The search for and the accumulation of knowledge is important. It’s not a class thing. It’s not a national or racial thing. It’s a human thing. It’s one of the most important parts of what we are as humans, and anyone who dismisses it as casually as MacDonald is a fool.

Here, MacDonald shows us again that he doesn’t give a toss about academia or the search for knowledge. However, there is another stupidity in the tweets above. (Amazing how much crap some people manage to squeeze into 140 characters …) So a trip to Belfast will automatically broaden your mind and teach you about history and colonialism? What about all those people who’ve never spent much time out of Belfast and they still get exercised about their little fleg protests? I’m sure there are plenty of bigots in Jo’berg as well. Travel doesn’t automatically broaden the mind, and some people would probably be better staying at home and reading a good book by a genuine academic rather than going abroad to confirm their prejudices. When I read the nonsense in MacDonald’s tweet, I immediately thought of that lovely old Irish poem about pilgrimage written in the margin of a 9th century text:

Teicht do Róim:
mór saído, becc torbai!
in rí chon·daigi hi foss,
mani·m-bera latt, ní·fogbai.

Here’s a rough translation:

Going to Rome: great the pain,
and all for very little gain.
The King you were looking for at home,
if you don’t bring Him with you, you won’t find in Rome.

 

Comhar

In a tweet in December 2014, Michael Patrick MacDonald was once again demonstrating his naivety by commenting in relation to the word comhar, which apparently he learned from Cassidy. In reply to someone who gave the real meanings of the Irish word, he said: “Besides whatever dictionary meaning. It’s a long standing ideal of cooperative society.”

In another article on the band the Dropkick Murphys, dated 2012, he also quotes his friend Cassidy about this word:

“Comhar (pron., co’r), n., co-operation; alliance, reciprocity, mutuality; companionship, a cooperative society; cómhar na gcómharsan (pron. co’r na go’ r-arsan), system of reciprocal labor among neighbors, companions, friends, etc.; cómhar na saoithe (pron.co’r na seeh’e), the companionship and society of artists and scholars.”

In fact, Cassidy (and MacDonald) grossly overstated the importance of this word and its centrality to Irish culture. It is mostly used in phrases like ‘ag obair i gcomhar lena chéile’ (working in partnership with each other) or “dhíol mé an comhar leis” (I paid him back for the favour). While it is sometimes used on its own (it is famously the name of an Irish-language magazine) these uses are quite rare. If it really had such a central importance in Irish culture, why has no Irish anthropologist or sociologist (to my knowledge) ever written an essay or an article on it? Where did Cassidy get the idea that it was so important?

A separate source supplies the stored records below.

DFT results

With r2SCAN, we obtain for La3NiAl3Si2 (#189) an electric field gradient V_zz at Si of -5.28 ×10²¹ V/m² and a η of the EFG at Si of 0.00.
With r2SCAN+rVV10, we obtain for Sr2MnZrSe5 (#36) an electric field gradient V_zz at Mn of 5.00 ×10²¹ V/m², a η of the EFG at Mn of 0.62, a Mn quadrupolar coupling constant C_Q (absolute value) of 39.9 MHz, a maximum manganese nuclear quadrupole resonance (NQR) frequency of 11.2 MHz, an electric field gradient V_zz at Zr of -6.54 ×10²¹ V/m² and a η of the EFG at Zr of 0.22.
With r2SCAN, we obtain for YMgAl (#194) an electric field gradient V_zz at Al of -0.93 ×10²¹ V/m², a η of the EFG at Al of 0.00, an Al quadrupolar coupling constant C_Q (absolute value) of 3.31 MHz and a maximum aluminum nuclear quadrupole resonance (NQR) frequency of 0.992 MHz.
With r2SCAN, we obtain for YbPd3B (#221) an electric field gradient V_zz at Pd of -5.62 ×10²¹ V/m², a η of the EFG at Pd of 0.03, a Pd quadrupolar coupling constant C_Q (absolute value) of 89.7 MHz, a maximum palladium nuclear quadrupole resonance (NQR) frequency of 26.9 MHz and an electric field gradient V_zz at B of 0.01 ×10²¹ V/m².
Calculations on C10H10ClNO4 (#11) with r2SCAN+rVV10 yield an electric field gradient V_zz at N of 2.78 ×10²¹ V/m², a η of the EFG at N of 0.79, a N quadrupolar coupling constant C_Q (absolute value) of 1.37 MHz, a maximum nitrogen nuclear quadrupole resonance (NQR) frequency of 1.30 MHz, an electric field gradient V_zz at Cl of 35.0 ×10²¹ V/m² and a η of the EFG at Cl of 0.10.
Calculations on La2Rh12Sb7 (#147) with r2SCAN yield an electric field gradient V_zz at La of -0.73 ×10²¹ V/m², a η of the EFG at La of 0.00, a La quadrupolar coupling constant C_Q (absolute value) of 3.62 MHz and a maximum lanthanum nuclear quadrupole resonance (NQR) frequency of 0.775 MHz.
Calculations on La3MoO6 (#148) with r2SCAN+U yield an electric field gradient V_zz at La of -10.8 ×10²¹ V/m², a η of the EFG at La of 0.53, a La quadrupolar coupling constant C_Q (absolute value) of 53.7 MHz and a maximum lanthanum nuclear quadrupole resonance (NQR) frequency of 11.2 MHz.
Calculations on RaSi7P10 (#1) with r2SCAN yield an electric field gradient V_zz at Ra of -10.3 ×10²¹ V/m² and a η of the EFG at Ra of 0.76.
With r2SCAN+rVV10, we obtain for Tl3AcU2Te6 (#12) an electric field gradient V_zz at Ac of 5.34 ×10²¹ V/m² and a η of the EFG at Ac of 0.33.
Calculations on YFeNi (Imma) with r2SCAN yield an electric field gradient V_zz at Y of 2.69 ×10²¹ V/m², a η of the EFG at Y of 0.95, an electric field gradient V_zz at Fe of -4.11 ×10²¹ V/m², a η of the EFG at Fe of 0.11, an electric field gradient V_zz at Ni of -1.36 ×10²¹ V/m² and a η of the EFG at Ni of 0.92.
Calculations on AgPdTe (#129) with r2SCAN yield an electric field gradient V_zz at Ag of -3.06 ×10²¹ V/m², a η of the EFG at Ag of 0.00, an electric field gradient V_zz at Pd of 2.86 ×10²¹ V/m², a η of the EFG at Pd of 0.00, a Pd quadrupolar coupling constant C_Q (absolute value) of 45.7 MHz and a maximum palladium nuclear quadrupole resonance (NQR) frequency of 13.7 MHz.
With r2SCAN, we obtain for NaSbBr2F4 (#84) an electric field gradient V_zz at Na of 0.52 ×10²¹ V/m², a η of the EFG at Na of 0.00, a Na quadrupolar coupling constant C_Q (absolute value) of 1.31 MHz, a maximum sodium nuclear quadrupole resonance (NQR) frequency of 0.653 MHz, an electric field gradient V_zz at Sb of -9.65 ×10²¹ V/m² and a η of the EFG at Sb of 0.03.
With r2SCAN, we obtain for TaAl2 (#62) an electric field gradient V_zz at Ta of -6.42 ×10²¹ V/m², a η of the EFG at Ta of 0.02, a Ta quadrupolar coupling constant C_Q (absolute value) of 492 MHz and a maximum tantalum nuclear quadrupole resonance (NQR) frequency of 105 MHz.
With r2SCAN, we obtain for Ti2Ir2In (P4/mbm) an electric field gradient V_zz at Ti of 5.47 ×10²¹ V/m², a η of the EFG at Ti of 0.56, a Ti quadrupolar coupling constant C_Q (absolute value) of 32.7 MHz, a maximum titanium nuclear quadrupole resonance (NQR) frequency of 6.78 MHz, an electric field gradient V_zz at In of 7.80 ×10²¹ V/m² and a η of the EFG at In of 0.00.
With r2SCAN, we obtain for YMn2Al2C (#123) an electric field gradient V_zz at Al of -0.63 ×10²¹ V/m², a η of the EFG at Al of 0.00, an Al quadrupolar coupling constant C_Q (absolute value) of 2.24 MHz, a maximum aluminum nuclear quadrupole resonance (NQR) frequency of 0.672 MHz, an electric field gradient V_zz at C of 3.40 ×10²¹ V/m² and a η of the EFG at C of 0.00.
With r2SCAN+rVV10, we obtain for CsTl2NbS4 (#121) an electric field gradient V_zz at Nb of 3.73 ×10²¹ V/m², a η of the EFG at Nb of 0.00, a Nb quadrupolar coupling constant C_Q (absolute value) of 28.9 MHz, a maximum niobium nuclear quadrupole resonance (NQR) frequency of 4.81 MHz, an electric field gradient V_zz at S of -2.41 ×10²¹ V/m² and a η of the EFG at S of 0.91.
With r2SCAN+U+rVV10, we obtain for TiGeO3 (#87) an electric field gradient V_zz at Ti of 3.60 ×10²¹ V/m², a η of the EFG at Ti of 0.16, a Ti quadrupolar coupling constant C_Q (absolute value) of 21.5 MHz, a maximum titanium nuclear quadrupole resonance (NQR) frequency of 4.60 MHz, an electric field gradient V_zz at Ge of -23.6 ×10²¹ V/m² and a η of the EFG at Ge of 0.21.
Calculations on SrPd9Ge2 (I41/amd) with r2SCAN yield an electric field gradient V_zz at Sr of 0.27 ×10²¹ V/m², a η of the EFG at Sr of 0.00, a Sr quadrupolar coupling constant C_Q (absolute value) of 1.98 MHz, a maximum strontium nuclear quadrupole resonance (NQR) frequency of 0.329 MHz, an electric field gradient V_zz at Ge of 6.97 ×10²¹ V/m² and a η of the EFG at Ge of 0.17.
With r2SCAN, we obtain for Cu2AgZn2Al2 (#12) an electric field gradient V_zz at Zn of 1.12 ×10²¹ V/m², a η of the EFG at Zn of 0.43, a Zn quadrupolar coupling constant C_Q (absolute value) of 3.32 MHz, a maximum zinc nuclear quadrupole resonance (NQR) frequency of 0.961 MHz, an electric field gradient V_zz at Al of 0.26 ×10²¹ V/m² and a η of the EFG at Al of 0.05.
Calculations on Nb2MnPt3 (#65) with r2SCAN yield an electric field gradient V_zz at Nb of -0.91 ×10²¹ V/m², a η of the EFG at Nb of 0.36, a Nb quadrupolar coupling constant C_Q (absolute value) of 7.04 MHz, a maximum niobium nuclear quadrupole resonance (NQR) frequency of 1.16 MHz, an electric field gradient V_zz at Mn of -0.28 ×10²¹ V/m² and a η of the EFG at Mn of 0.22.
Calculations on BaSrCu2Ge2 (#164) with r2SCAN yield an electric field gradient V_zz at Ge of -4.22 ×10²¹ V/m², a η of the EFG at Ge of 0.00, a Ge quadrupolar coupling constant C_Q (absolute value) of 20.0 MHz and a maximum germanium nuclear quadrupole resonance (NQR) frequency of 3.33 MHz.
Calculations on W2RuB2 (#71) with r2SCAN yield an electric field gradient V_zz at B of -0.42 ×10²¹ V/m², a η of the EFG at B of 0.18, a B quadrupolar coupling constant C_Q (absolute value) of 0.411 MHz and a maximum boron nuclear quadrupole resonance (NQR) frequency of 0.207 MHz.
Calculations on SrAm2Se4 (I-42d) with r2SCAN+rVV10 yield an electric field gradient V_zz at Sr of 2.36 ×10²¹ V/m², a η of the EFG at Sr of 0.00, a Sr quadrupolar coupling constant C_Q (absolute value) of 17.4 MHz, a maximum strontium nuclear quadrupole resonance (NQR) frequency of 2.90 MHz, an electric field gradient V_zz at Se of 3.10 ×10²¹ V/m² and a η of the EFG at Se of 0.87.
Calculations on Ba2SrTaO6 (#14) with r2SCAN yield an electric field gradient V_zz at Ba of -5.96 ×10²¹ V/m², a η of the EFG at Ba of 0.23, a Ba quadrupolar coupling constant C_Q (absolute value) of 34.0 MHz, a maximum barium nuclear quadrupole resonance (NQR) frequency of 17.2 MHz, an electric field gradient V_zz at Sr of 2.43 ×10²¹ V/m² and a η of the EFG at Sr of 0.73.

The answer is, of course, that Cassidy looked in the dictionaries and found entries describing comhar as mutual work, partnership and cooperation, and the rest came from his imagination. You see, Cassidy claimed to be a socialist (not that his behaviour gave any hint of genuine socialist principles), and so he romanticised Irish by pretending that a kind of peasant communism was built into the very fabric of the language. Of course, there was some degree of collectivism and mutual self-help in Ireland, just as there was in every peasant society but the idea that Irish people lived by the (proto-communist) principle of comhar just as Sicilians followed the code of omertá is just nonsense.

The tweet from Michael Patrick MacDonald is really quite funny. An American who doesn’t speak any Irish is pontificating about the importance in Irish culture of the word comhar, and saying to someone else that it’s quite OK to ignore the dictionary definitions produced by real Irish scholars (Besides whatever dictionary meaning. It’s a long standing ideal of cooperative society). The person who told him about its importance was another American, Daniel Cassidy, who didn’t speak any Irish or know anything at all about the language either! What a joke!

The claim is a pure fake, like everything else derived from the late Daniel Patrick Cassidy and spread like a plague of ignorance by his cronies.